Recovering from ‘no free space’ errors says:

“In most cases it is sufficient to instruct prune to use as little scratch space as possible by running it as prune --max-repack-size=0. […] Obviously, this can only work if several snapshots have been removed using forget before. This then allows the prune command to actually remove data from the repository. […]”

Eh? NO, it is NOT “obvious”, if I am understanding the intention correctly. I currently suspect (for reasons explained below) the above means (or perhaps would be better phrased as?):

“In most cases it is sufficient to instruct prune to use as little scratch space as possible by running it as prune --max-repack-size=0. […] This can only work if there is sufficient scratch space available. You may need to remove one or more snapshots, using forget, to create adequate scratch space. This then allows the prune command to actually remove data from the repository. […]”

(The redacted parts (“[…]”) may also need editing if my guess is broadly-correct. Also, whilst not said, I assume this “scratch space” must be within the REPO, and hence, within the containing partition/filesystem/cloud/whatever…)

The situation I ran into is the REPOv1 in question has largely filled up the available space; the REPOv1 is about 1.4TB on a 2TB device/filesystem/partition, leaving about 0.5TB free space available. Using the current “restic 0.16.4 compiled with go1.21.6 on linux/amd64”, after migrating in-place to REPOv2 (migrate upgrade_repo_v2), the subsequent prune --compression=max --repack-uncompressed ultimately drove the filesystem/partition containing REPOv2 out-of-space.

Thank You, restic did handle the situation gracefully, and I was able to recover an intact and still-functional REPOv2 (largely by, if my memory is correct, a simple prune --compression=max on that “overfull” newly-created REPOv2).

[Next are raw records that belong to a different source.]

When MgY₂F₈ [C2/m, no. 12] is calculated with B3LYP, the volume is 13.3 A^3/atom.
When Ca₅AsP₇ [Cm, no. 8] is calculated with r²SCAN, the softest optical mode frequency at q = 0 (negative if unstable) is 99.17 cm^-1, the mean high-frequency relative permittivity is 8.530 and the directionally averaged long-wavelength refractive index is 2.921.
We ran r2SCAN+D3(BJ) on TaMoS₃Te [P3m1, no. 156] (under biaxial strain of +1% in the (0001) plane) (remark: without LO-TO splitting) and found that its highest phonon wavenumber at q = 0 (without LO–TO splitting) is 438 cm^-1.
When niobium monotelluride [P-6m2, no. 187] is calculated with OFR2, the DOS near EF (about ±0.4 eV) is 0.675 states/eV per atom.
We ran MACE-MPA-0 (machine-learned potential) on CdZn8 [I4/mmm] and found that its C11 is 62.51 GPa, its C12 is 73.47 GPa, its C13 is 45.66 GPa, its C33 is 89.65 GPa and its C44 is -3.67 GPa.
We ran r²SCAN on In₄N₂PAs [P3m1, no. 156] (remark: without LO-TO splitting) and found that its highest phonon wavenumber at q = 0 (without LO–TO splitting) is 530 cm^-1.
When Cu2SiO3 [Cmc21] is calculated with GGA-PBEsol, the K0 is 32 GPa.
We ran HSE on YAu2Al [Fm-3m] (remark: without LO-TO splitting) and found that its highest phonon wavenumber at q = 0 (without LO–TO splitting) is 195 cm^-1.
We ran PET-OMat-S+D3(BJ) (machine-learned potential) on ceria (CeO2) [Fm-3m] (+1.5% biaxial strain in the (111) plane, other dimensions held) (remark: without LO-TO splitting) and found that its highest phonon wavenumber at q = 0 (without LO–TO splitting) is 409 cm^-1. Measurements on unstrained CeO2 (cubic fluorite, Fm-3m) find a highest zone-centre phonon of 464 cm⁻¹ (ceramic, 300 K, Raman scattering).
When AlIn₃Si₂S₂ [C2, no. 5] is calculated with LDA (remark: doubtful: it includes the strain energy of another functional's geometry), the formation energy from the elements is -0.24 eV atom⁻¹.
We ran GGA-PBEsol on LaY4Ag [P4/mmm] (remark: without LO-TO splitting) and found that its highest phonon wavenumber at q = 0 (without LO–TO splitting) is 131 cm^-1.
We ran r²SCAN on D022 niobium trialuminide [I4/mmm, no. 139] (uniaxial strain ∥ [100]: -0.5%) and found that its softest optical mode frequency at q = 0 (negative if unstable) is 175.2 cm^-1.
When K₃Tl₂InO₆ [C2/m, no. 12] is calculated with HSE, the calculated Eg (direct) is 2.552 eV.
We ran GGA-PBEsol on HgMg₃Te₃Se [R3m, no. 160] and found that its hole effective mass mh* harmonically averaged over directions is 0.282 m_0, its G_VRH is 12.61 GPa, its E_VRH is 34.04 GPa, its maximum phonon frequency at Γ (simulation cell) is 283.5 cm^-1, its mixing energy relative to HgMg₃Se₄ and HgMg₃Te₄ in the P-43m structure is 8.468 meV atom⁻¹ and its νH is 0.350.
When Ag₂GeS₃ [Cmc2₁, no. 36] is calculated with GGA-PBEsol, the volume is 21.6 A^3/atom. As measured, it has a volume of 22.06 Å³/atom (diffraction).
We ran optB86b-vdW on Zr₆AlGa₂N₃ [C2/m, no. 12] (remark: doubtful: it includes the strain energy of another functional's geometry) and found that its formation energy from the elements is -1.23 eV atom⁻¹.
When Mg₂ZnO₃ [P4/nmm, no. 129] (uniaxial strain ∥ [100]: +3%) is calculated with LDA, the calculated Eg (direct) is 3.051 eV.
We ran r²SCAN on TiPtSSe3 [Pm] (remark: doubtful: it includes the strain energy of another functional's geometry) and found that its formation energy from the elements is -0.86 eV atom⁻¹.
When Ti3S2Se4 [P3m1] (+1% biaxial strain in the (0001) plane) is calculated with optB88-vdW, the volume is 21.9 A^3/atom.
When Cd₃Hg₂Zn₂S₇ [R3m, no. 160] is calculated with r²SCAN, the average lattice thermal conductivity at 300 K is 1.399 W m-1 K-1, the lattice thermal conductivity κ⊥ (normal to c) at 300 K is 1.652 W m-1 K-1, the lattice thermal conductivity κL along c at 300 K is 0.892 W m-1 K-1 and the mean phonon thermal conductivity κph at 300 K, excluding phonon-isotope scattering is 1.415 W m-1 K-1.
We ran LDA on CsYCdBr₆ [P312, no. 149] and found that its volume is 37.4 A^3/atom.
We ran r²SCAN on Au₄Ag₂ZnCd [I4/mmm, no. 139] (uniaxial strain ∥ [110]: +1%) and found that its unit-cell edge length a is 4.210 Å, its c is 15.64 Å, its density is 14.16 g/cm3, its mean nearest-neighbour (NN) spacing is 2.852 Å, its shortest Zn–X distance (X in the first shell) is 2.833 Å and its d_max from Zn to its first coordination shell is 2.999 Å.
We ran GGA-PBEsol on MgZn₂S₂Se [Imm2, no. 44] and found that its formation energy from the elements is -0.94 eV atom⁻¹.
When Ti₂P [P-62m, no. 189] is calculated with r²SCAN, the formation energy from the elements is -1.16 eV atom⁻¹.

But… There was clearly loads of “scratch space” available, albeit insufficient for the presumed-“duplicated” compression max version. At the present time I do not find the documentation clear on this point, but the impression that I currently have is --max-repack-size=0 “encourages” restic v0.16.4 to compress and then “commit” (index?) each snapshot individually, rather than “queuing them up” for “committal” at about the end of the prune --repack-uncompressed. (I am aware I am very probably not using restic terminology here! (If it helps, think git(1) terminology.))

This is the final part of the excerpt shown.